Here's a close up of th 314 model:
The globe itself was made by the "Malby's Terrestrial Globe Company", AKA Thomas Malby & Sons of London. There is a date on the label, which appeared to be '18*4'. The third digit in the date was obscured by damage, which I thought was kind of strangely coincidental. I had heard the globe dated to 1844, but looking at it I suspect it was 1884 or 1894, not 1844. I plan to email the lady at the Smithsonian to see if she has a good idea. The "Malby's Terrestrial Globe" company made globes as early as 1848, as far as I can tell, and made a similar large globe like this one in the 1880s - I think.
I looked closely at Pan Am's pioneering routes for evidence of Juan Trippe's measurings. There was little evidence of wear or damage, other than normal aging, anywhere other than the Pacific. There were a number of worn spots, stains, etc, near Pan Am's Pacific routes, especially around Hawaii:
Note that Hawaii is labeled "The Sandwich Islands". This dates the globe to before 1900 or so, but we knew that already.
Here is a shot of the plaque that says "Presented to the Institute of the Aeronautical Sciences by J.T. Trippe":
There is no date on the plaque. The "Institute of the Aeronautical Sciences" is now the American Institute of Aeronautics and Astronautics (AIAA). The name dates the donation to before 1958. Later AIAA gave their entire historical collection to the Smithsonian and the National Archives, which I would assume is how the Smithsonian got the globe. I'm planning to email Ms. Szczepanowska about that as well. The Smithsonian Magazine says the Pan Am Historical Foundation had the globe, but that seems to contradict the plaque.
For a little more fun reading on Juan Trippe, check out this excellent rebuttal from the Wall Street Journal to how Trippe was portrayed in "The Aviator", or this cool anecdote.
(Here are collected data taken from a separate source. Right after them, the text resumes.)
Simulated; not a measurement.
{"formula": "PbBiO2Cl", "space_group": "Cmcm", "property": "relaxed structure and ground state", "method": {"name": "r²SCAN", "program": "dft", "spin_orbit_shift_from": {"band gap": "r²SCAN+SOC", "formation energy": "r²SCAN+SOC"}, "in_general": "The crystal is relaxed with density functional theory in a plane-wave PAW code, using r²SCAN, a meta-GGA functional, with spin. DFT starts from a learned potential's guess (PET-MAD or PET-OMat) where that lies near the starting structure, and from the starting structure too where the guess goes far. A few collinear magnetic orders are tried wherever a moment survives, and the relaxation keeps the starting symmetry unless such an order lowers it. All this is at 0 K, for perfectly ordered crystals, without zero-point energy, spin–orbit coupling, a Hubbard U or long-range dispersion forces."}, "values": {"volume_Å3_per_atom": 19.74, "density_g_per_cm3": 8.13, "formation_energy_eV_per_atom": -1.433, "cohesive_energy_eV_per_atom": 3.85, "band_gap_eV": 2.57, "least_direct_gap_eV": 2.58, "formation_energy_with_spin_orbit_eV_per_atom": -1.286, "band_gap_with_spin_orbit_eV": 2.38, "magnetic_order": "none"}, "structure": {"cell": {"a": 5.649, "b": 12.501, "c": 5.592}, "sites": [["Pb", "4c", 0, 0.1064, 0.25], ["Bi", "4c", 0, 0.4118, 0.25], ["O", "8e", 0.2634, 0, 0], ["Cl", "4c", 0, 0.7549, 0.25]], "relaxed_in": "r²SCAN", "starting_structure": "a measured one from the Crystallography Open Database", "before_relaxation": {"space_group": "Cmcm", "cell": {"a": 5.627, "b": 12.425, "c": 5.575}, "sites": [["Pb", "4c", 0, 0.115, 0.25], ["Bi", "4c", 0, 0.41, 0.25], ["O", "8e", 0.25, 0, 0], ["Cl", "4c", 0, 0.75, 0.25]]}}, "measured": ["Measured at an unlisted temperature: a = 5.627 Å, b = 12.425 Å and c = 5.575 Å (Arkiv for Mineralogi och Geologi 2, 565, 1960; COD 9012425). The relaxed volume is 1.3% larger. In the measured cell, the relaxed fractional coordinates put every atom within 0.11 Å of its measured place."], "notes_on_the_results": {"notes": ["Relaxed PbBiO₂Cl: space group Cmcm, 10 atoms in the primitive cell, 19.74 Å³ per atom, 8.13 g/cm³", "Neighbours: Pb has 4 O at 2.44 Å and 4 Cl (2 at 3.29 and 2 at 3.38 Å). Bi has 4 O at 2.23 Å [BiO₄, all to one side, with angles of 74, 78 and 121°]. O has 2 Bi at 2.23 Å and 2 Pb at 2.44 Å. Cl has 4 Pb (2 at 3.29 and 2 at 3.38 Å). The shortest Bi–Bi distance is 3.56 Å, Pb–Bi 3.73 Å and Pb–Pb 3.86 Å.", "Formation energy: −1.433 eV per atom, from fcc Pb (space group Fm-3m), rhombohedral Bi (space group R-3m), O₂ molecules and Cl₂ molecules.", "Magnetism: no moments survive from a start with parallel spins.", "Band gap (r²SCAN): 2.57 eV, indirect, from a point near k = (0.58, 0, 0.42) to Γ. The least direct gap is 2.58 eV, at Γ. Here k is in the reciprocal axes of the conventional cell.", "Band gap in r²SCAN, with spin–orbit coupling: 2.38 eV, against 2.57 eV without it. With it the least direct gap is 2.41 eV.", "In r²SCAN the coupling raises the formation energy by 0.147 eV per atom, to −1.286."]}, "run_times": {"this_calculation": ["r²SCAN single point, 2 runs (10 atoms): 4 s (36 k-points) and 6 s (48 k-points, spin-polarised) on 4 vCPUs (AMD EPYC).", "r²SCAN relaxation (10 atoms, 48 k-points, 7 steps): 9 s on 4 vCPUs (AMD EPYC).", "r²SCAN relaxation (10 atoms, 200 k-points, 2 steps): 10 s on 16 vCPUs (Intel Xeon).", "r²SCAN single point with band energies, 3 runs (10 atoms, 48 k-points): from 5 s (bands at 8 k-points) to 7 s (bands at 35 k-points) on 4 vCPUs (AMD EPYC), summing to 19 s.", "r²SCAN+SOC single point with band energies, 2 runs (10 atoms, 36 k-points): 7 s (bands at 11 k-points) and 8 s (with a search for the band edges over many further k-points) on 16 vCPUs.", "Together these used 9.2 vCPU-minutes."]}}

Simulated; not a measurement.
{"formula": "Ta3Nb2V", "space_group": "C2/m", "property": "orbital make-up of the electronic states", "method": {"name": "r²SCAN, with Löwdin's projections of the states", "program": "our DFT code", "known_error": "In our tests on 61 crystals, our DFT code and VASP agreed within 0.05 eV on a centre and 1 point on a share nine times in ten, but another choice of orbitals often changes a share by 10 to 60% of itself, and typically moves a centre by 0.1 eV, or by 0.3 for an early metal's d and 0.7 for a metal's p."}, "notes": ["Our DFT code projects the states on free atoms' orbitals, made orthogonal by Löwdin's method, and our own script averages over energy, so counts and shares are approximate.", "A shell's centre is the mean energy of the middle 80% of its filled states, over all its element's atoms, and its marks are the means around their 10% and 90% points. Its count includes its share of the bonds, so a formally empty shell has one too.", "Energies are from the Fermi level, and states are counted down to −17 eV. A shell may have gaps between its marks, so its centre is a mean and needn't be a level. Weight in a distant band can pull a mark far out, and the centre too.", "Densities of states are of both spins, and are converged to about 5%, except beside narrow peaks and in dips. Those at the Fermi level are averaged over about 0.1 eV, so beside a steep edge they take in its tail.", "The rest of the states lies in shells that aren't named, such as most elements' outer s, or in no orbital, as between the atoms. Most metals' empty p shells aren't projected on, so their neighbours' counts and shares take in part of that weight.", "These states are calculated without spin–orbit coupling, which would split Ta 5d.", "The remaining notes are on the crystal's structure and ground state.", "r²SCAN can give a metal moments that are too large, or that the real one lacks, and can choose the wrong order."], "values": {"filled_shells": {"Ta 5d": {"electrons_per_atom": 4.0, "centre_eV": -1.81, "lower_mark_eV": -3.7, "upper_mark_eV": -0.4}, "Nb 4d": {"electrons_per_atom": 4.3, "centre_eV": -1.76, "lower_mark_eV": -3.5, "upper_mark_eV": -0.4}, "V 3d": {"electrons_per_atom": 3.8, "centre_eV": -1.53, "lower_mark_eV": -3.1, "upper_mark_eV": -0.4}}, "states_at_the_fermi_level_per_eV_per_atom": 1.13, "mean_states_per_eV_per_atom_in_ranges_from_the_fermi_level": {"−1.5 to 0 eV": 1.4, "−0.3 to 0 eV": 1.25, "0 to 0.3 eV": 1.11, "0 to 1.5 eV": 0.67}, "shares_at_the_fermi_level_percent": {"Ta 5d": 42, "Nb 4d": 28, "V 3d": 15, "the rest": 15}, "states_at_the_fermi_level_per_eV_per_atom_of_its_element": {"Ta 5d": 0.94, "Nb 4d": 0.96, "V 3d": 1.05}}, "structure": {"cell": {"a": 16.547, "b": 3.277, "c": 9.252, "beta": 123.35}, "sites": [["Ta", "4i", 0.0842, 0, 0.2085], ["Ta", "4i", 0.2539, 0, 0.1285], ["Ta", "4i", 0.4168, 0, 0.0468], ["Nb", "4i", 0.2483, 0, 0.6235], ["Nb", "4i", 0.4202, 0, 0.5392], ["V", "4i", 0.0824, 0, 0.7101]], "relaxed_in": "r²SCAN", "starting_structure": "a calculated one from the Alexandria database"}, "ground_state": {"method": "r²SCAN", "program": "our DFT code", "energy_above_hull_meV_per_atom": 50, "magnetic_order": "antiferromagnetic"}, "notes_on_the_results": {"notes": ["Within 1.5 eV of the Fermi level the density of states, per eV and atom and averaged over about 0.1 eV, is highest (1.87) at the lower end of that range. Within 1.5 eV of the Fermi level it is lowest (0.35) at +1.00 eV."]}, "run_times": {"this_property": ["Our DFT code, r²SCAN single point with density of states (24 atoms, 150 k-points, 891-point k-mesh for the density of states, spin-polarised): 6.4 min on 16 vCPUs (AMD EPYC)."]}}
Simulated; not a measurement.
{"formula": "Sn3PoS8", "space_group": "R-3m", "property": "spin–orbit splittings at the band edges", "method": {"name": "r²SCAN with spin–orbit coupling", "program": "dft", "known_error": "In our tests on 11 semiconductors with no atom heavier than tellurium, r²SCAN's split-off energies were typically 5% under the measured ones (in Carrier and Wei, arXiv:cond-mat/0403409), while its gaps are usually too narrow, and its spin splittings have had only one test against measurement (Sakano et al., arXiv:1205.3005)."}, "notes": ["The bands, and so the gap, were made self-consistent with spin–orbit coupling, with no atom moved.", "The crystal has an inversion, which with time reversal keeps every level twofold, so no band's spins are split.", "Coordinates of k are in the reciprocal axes of the conventional cell.", "The remaining notes are on the crystal's structure and ground state.", "Nearly all the compounds of Po from which the hull is built are copies of like elements' compounds, so a missing competing phase is likelier than usual."], "caution": "The crystal's structure or ground state is in some doubt; see the notes after the results.", "values": {"r²SCAN_gap_without_the_coupling_eV": 1.0, "r²SCAN_gap_with_the_coupling_eV": 0.97, "valence_top_at": "near k = (0.29, 0.42, 0.5)", "conduction_bottom_at": "Γ", "valence_spin_splitting_meV": 0, "valence_spin_splitting_coefficient_α_eV_Å": 0, "conduction_spin_splitting_meV": 0, "conduction_spin_splitting_coefficient_α_eV_Å": 0}, "structure": {"cell": {"a": 7.46, "c": 18.07}, "sites": [["Sn", "9d", 0.5, 0, 0.5], ["Po", "3b", 0, 0, 0.5], ["S", "6c", 0, 0, 0.2468], ["S", "18h", 0.1583, 0.8417, 0.0838]], "relaxed_in": "r²SCAN+rVV10", "starting_structure": "a guess, made by putting other elements into another crystal's structure, with its cell estimated from like compounds, by learned potentials and a fit to DFT's volumes"}, "ground_state": {"method": "r²SCAN+rVV10", "program": "dft", "energy_above_hull_meV_per_atom": 10, "magnetic_order": "none"}, "notes_on_the_results": {"notes": ["Without the coupling, neither edge is a threefold level that lies clear of the other bands, so no split-off energy is given.", "The remaining notes are on the crystal's structure and ground state.", "The crystal's relaxation began in space group C2/m with 12 atoms in the primitive cell, and ended within 0.03 Å of the higher symmetry of space group R-3m.", "Spin–orbit coupling narrows the gap in r²SCAN+rVV10 little, if at all. In our tests on such compounds of Pb, Bi or Po, that gap was typically 20 to 30% narrower than HSE06's, which may itself be too wide."]}, "run_times": {"this_property": ["r²SCAN single point, 2 runs (12 atoms): 15 s (3×3×3 k-mesh) and 48 s (5×5×5 k-mesh) on 4 vCPUs (Intel Xeon).", "r²SCAN single point with band energies (12 atoms, 3×3×3 k-mesh, bands at 78 k-points): 14 s on 16 vCPUs (Intel Xeon).", "r²SCAN single point with band energies, 2 runs (12 atoms, 3×3×3 k-mesh): 21 s (bands at 29 k-points) and 26 s (bands at 15 k-points) on 4 vCPUs (Intel Xeon).", "r²SCAN+SOC single point with band energies (12 atoms, 3×3×3 k-mesh, with a search for the band edges over many further k-points): 7.3 min on 16 vCPUs (Intel Xeon).", "Together these used 2.1 vCPU-hours."]}}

Overall impressions: The globe is large, as big as I had thought, and very well preserved. It is an amazing piece of history. I'm glad the Smithsonian has it on display, but I think the National Air and Space Museum really missed the flying boat, as it were, in their "America by Air" exhibition. Also - and I was very surprised by this - the main NASM facility is simply not well kept. It is dirty, dusty, and in almost shocking disrepair. I understand that there is an awful lot of tourist traffic at the main NASM building, but that doesn't explain why most of the exhibits look like they haven't been dusted in several years. A lot of the museum was simply filthy. There are a lot of "interactive exhibits", where visitors can observe how various principles of aeronautics work, and it seemed that at least 75% of those were broken. Also, many of the other sections of the museum are very dated, and are not in good condition. I understand it is a _museum_, full of old stuff, but many of the displays and descriptions of modern aerospace technology simply need to be updated or fixed.
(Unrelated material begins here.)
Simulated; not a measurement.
{"formula": "CaLaCu2O5", "space_group": "P4/mmm", "property": "magnetic moments under pressure", "method": {"name": "r²SCAN, from cells of slightly less and more volume with the shape and atoms relaxed, at 0 K", "program": "dft", "known_error": "In our tests of r²SCAN on three strongly magnetic metals, the net moment's fall with pressure was within 12% of the measured one in two of them, but three times too small in YFe₂, and in 29 crystals whose d ln m/d ln V was 1 or more, another meta-GGA found no magnetic order in half, and typically differed by a factor of two in the rest."}, "notes": ["The remaining notes are on the crystal's structure and ground state.", "Without a U, r²SCAN can turn an insulating oxide or halide with moments into a metal.", "r²SCAN can give a metal moments that are too large, or that the real one lacks, and can choose the wrong order."], "structure": {"cell": {"a": 3.827, "c": 7.058}, "sites": [["Ca", "1a", 0, 0, 0], ["La", "1b", 0, 0, 0.5], ["Cu", "2h", 0.5, 0.5, 0.2205], ["O", "1d", 0.5, 0.5, 0.5], ["O", "4i", 0, 0.5, 0.2196]], "relaxed_in": "r²SCAN", "starting_structure": "a calculated one from the Alexandria database"}, "values": {"log_moment_slope_with_log_volume": 0.88, "hydrostatic_bulk_modulus_GPa": 141}, "ground_state": {"method": "r²SCAN", "program": "dft", "energy_above_hull_meV_per_atom": 57, "magnetic_order": "antiferromagnetic"}, "notes_on_the_results": {"notes": ["With 2% less and more volume (steps of 0.02 in ln V), and the shape and atoms relaxed, in the same magnetic order, the pressure changes by +2.94 and −2.70 GPa, which is a bulk modulus of 141 GPa. Each 1% of volume changes a by 0.24% and c by 0.52%.", "The integral of the spin density's size, which is 0.20 μB per atom, changes by −1.83% when squeezed and by +1.70% when stretched, so d ln m/d ln V is 0.88."]}, "run_times": {"this_property": ["r²SCAN relaxation in a fixed cell, 5 runs (18 atoms, 512 k-points, spin-polarised): from 34 s (2 steps) to 62 s (4 steps) on 16 vCPUs (Intel Xeon), summing to 4.3 min."]}}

Overall, the Udvar-Hazy Facility of the NASM has more and better history of commercial air travel than this exhibit at the main building on the mall, such as the marvellous Clipper Flying Cloud:
I guess that last Pan Am shot could be called gratuitous :). But if you're trying to decide what to do with your aerospace museum visiting time and effort, skip the main NASM building and go to Udvar Hazy, unless you especially just want to see Juan Trippe's Globe. If it were up to me, I would move the globe and all the rest of the Pan Am stuff out to Dulles and have a real Pan Am exhibit out there. They have plenty of room, and lots more good stuff.